On Mon, 2025-01-27 at 10:13 +0100, Benoit Lobréau wrote:
> On 1/25/25 7:07 PM, Laurenz Albe wrote:
> > Looks good to me.  I have one question left: the explanation for the performance
> > penalty of a high leaf fragmentation sounds like it would only be relevant for
> > disks where sequential reads are faster.  If that is correct, perhaps it would be
> > worth mentioning.
> 
> Frederic noticed a performance hit even for on his laptop with a SSD.
> 
> On Fri, 2025-01-24 at 15:41 +0100, Frédéric Yhuel wrote:
>  > I've noticed that maximum leaf_fragmentation can have a huge impact on
>  > a range index-only scan, when reading all blocs from disks, even on my
>  > laptop machine with SSD, but I don't know if this is the right place
>  > to document this?
> 
> He reported to our team, that he did a test with two indexes on the same 
> data.
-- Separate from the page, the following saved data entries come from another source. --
Estimates from a network trained on simulations for materials that may not exist:

| Formula | Space group | Method | Predicted Eg [eV] |
|---|---|---|---|
| K24SrHg7Br40 | I-4m2, #119 | ML-HSEsol | 3.31 |
| RaRhF6 | R-3m, #166 | ML-hybrid DFT (HSE06) | 2.21 |
| Ba5Mo2N7 | P-1, #2 | ML-hybrid DFT (HSE06) | 1.70 |
| Na2AgYCl6 | R3 | ML-hybrid DFT (HSE06) | 5.24 |
| Th5Mn4In6Cu6Ag4Se20 | P-1, #2 | ML-hybrid DFT (HSE06) | 1.41 |
| LuBi3O4Cl4 | Amm2, #38 | ML-hybrid DFT (HSE06) | 3.82 |
| InRh3S6 | I41/amd | ML-hybrid DFT (HSE06) | 1.40 |
| CuAg6Sb3MoN2 | P4/mmm, #123 | ML-hybrid DFT (HSE06) | 0.00 |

They had the same density but one had no fragmentation while the 
> other had 100%. He got an execution time of ~90ms (0 frag) vs ~340ms 
> 100% frag).
> 
> I get similar result with my laptor (except my disk is significantly 
> worse: ~152ms vs ~833ms).

Thanks for checking.
I'll set the patch "ready for committer".
I personally would still like to know how fragmentation slows down performance.